Abstract

Significant increases of total ozone were observed both by the total ozone mapping spectrometer (TOMS) and by the Brewer spectrophotometer in Indonesia in September and October of 1994 and 1997, during the El Niño periods, when extensive forest fires were reported in Sumatra Island, Kalimantan (the southern part of Borneo Island) and south New Guinea. The two observations were consistent with each other, and the total ozone increases were attributed to the tropospheric ozone increases because their amplitudes agreed with those of integrated tropospheric ozone increases derived from ozonesonde observations. The TOMS data indicated that the horizontal distributions and temporal variations of the ozone increases were similar in both years; the ozone increases were found mainly over Sumatra Island and the Malay Peninsula in September, and spread out from Kalimantan to the central Indian Ocean in October.
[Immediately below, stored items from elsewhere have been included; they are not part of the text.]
Calculated properties

| crystal | system | functional | remark | result |
|---|---|---|---|---|
| W (110), bare | reaction Hf(NMe2)4 → C8H23HfN4* + H* (by C-H scission; Hf(NMe2)4 = tetrakis(dimethylamido)hafnium) at a full inhibitor layer of butanal (bound by butanal → C4H7O* + ½ H2; 4.0 per nm²), 1.48 nm² supercell, gas pressure 10 Pa | transition-state theory on optB88-vdW//r2SCAN+rVV10 | not checked against measurements; a product has no bond to the surface, and might desorb; an unconfirmed saddle; with estimated vibrations | lg(k_rev/s⁻¹), T = 250 °C 5.3 |
| bare Cu(111) | reaction C4H10O3P* → C4H10O2P* + O* at a full inhibitor layer of butylphosphonic acid (bound by BuPO3H2 → PC4H10O3* + ½ H2; 5.4 per nm²), 1.48 nm² cell | transition-state theory on optB88-vdW//r2SCAN+rVV10 | r2SCAN+rVV10 missed its lab check on layers' densities and losses; other bonds change too; the products may lie far above their lowest places | lg(k_rev/s⁻¹), T = 250 °C 11.3 |
| amorphous HfO2 with 6.7 OH per nm² | reaction Hf(NEtMe)4 → HfC12H32N4(H)* (in which the surface's O-H bond parts, with what it took from the surface in brackets; Hf(NEtMe)4 = tetrakis(ethylmethylamido)hafnium) at a full inhibitor layer of bis(dimethylamino)dimethylsilane (bound by SiMe2(NMe2)2 + H* → SiC4H12N* + C2H7N; 1.7 per nm²), 1.19 nm² cell, gas at 10 Pa | transition-state theory on rev-vdW-DF2//r2SCAN+rVV10 | not checked against measurements; a product has no bond to the surface, and might desorb; one patch of a glass that a learned potential made; with estimated vibrations | lg(k_rev/s⁻¹), T = 250 °C 12.5 |
| bare Ru(0001) | reaction MoO2Cl2 → MoO2Cl2* (between the inhibitors) at a full inhibitor layer of bis(dimethylamino)dimethylsilane (bound by SiMe2(NMe2)2 → SiC6H17N2* + ½ H2; 1.9 per nm²), 1.57 nm² cell, gas at 10 Pa | transition-state theory on optB88-vdW//r2SCAN+rVV10 | not checked against measurements; from a constrained structure, not a true saddle; the inhibitors move aside, over an unknown barrier; the top may be a constrained point on the way into the layer; with estimated vibrations | lg(k_rev/s⁻¹), T = 400 °C 0.8; log10 γ (γ = reaction probability per collision) at 400 °C -0.5 |
| bare TiN(100) | reaction MoO2Cl2 → MoO2Cl* + Cl* at a full inhibitor layer of pivalic acid (bound by tBuCOOH → C5H9O2* + ½ H2; 3.9 per nm²), 1.78 nm² cell, gas at 10 Pa | transition-state theory on r2SCAN+rVV10 | not checked against measurements; a product has no bond to the surface, and might desorb; its electronic state is in doubt; the reference layer relaxed to a lower form; with estimated vibrations | lg(k_rev/s⁻¹), T = 400 °C 8.1 |
| a-Al₂O₃ with a surface OH coverage of 7.2 per nm² | reaction O-H* + WOCl4 → O-WOCl3* + HCl, 1.11 nm² supercell, gas pressure 10 Pa | transition-state theory on rev-vdW-DF2//r2SCAN+rVV10 | this method missed its lab check on sticking probabilities; a higher saddle may lie on the way; one patch of a glass that a learned potential made; other bonds change too; the slab has a lower form | lg(k_rev/s⁻¹), T = 250 °C 8.4; log10 γ (γ = reaction probability per collision) at 250 °C 0.0 |
| Co (0001), bare | reaction C4H9S* + H2O → BuSH + OH* at a full inhibitor layer of butanethiol (bound by BuSH → C4H9S* + ½ H2; 6.1 per nm²), 1.47 nm² supercell, gas pressure 10 Pa | transition-state theory on r2SCAN+rVV10 | this method missed its lab check on layers' densities and losses; a higher saddle may lie on the way | lg(k_rev/s⁻¹), T = 250 °C 12.1; log10 γ (γ = reaction probability per collision) at 250 °C -16.0 |
| Mo (110), bare | reaction C3H10NSi* + H2 → C3H11NSi + H* at a full inhibitor layer of hexamethyldisilazane (bound by SiMe3(NHSiMe3) → SiC3H10N* + SiC3H9*; 1.3 per nm²), 1.54 nm² supercell, gas pressure 10 Pa | transition-state theory on r2SCAN+rVV10 | this method missed its lab check on layers' densities and losses; a barrierless path may exist; a higher saddle may lie on the way | lg(k_rev/s⁻¹), T = 250 °C 8.1; log10 γ (γ = reaction probability per collision) at 250 °C -5.5 |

This ozone distribution was partly different from the reported fire areas. This difference suggested the importance of the horizontal advection due to the easterly wind in the lower troposphere and of the vertical transport due to the upward wind at the west of Sumatra Island, in the ozone maximum area. Distinctive total ozone increases similar to those in 1994 and 1997 repeatedly appeared over the Indonesian region in the TOMS data between 1979 and 1998. The average ozone increase in this region was estimated by subtracting the background structure of total ozone in the tropics, and this analysis showed that large ozone increases mostly occurred in the dry season during the El Niño periods when the precipitation decreased significantly and extensive forest fires occurred frequently in Indonesia.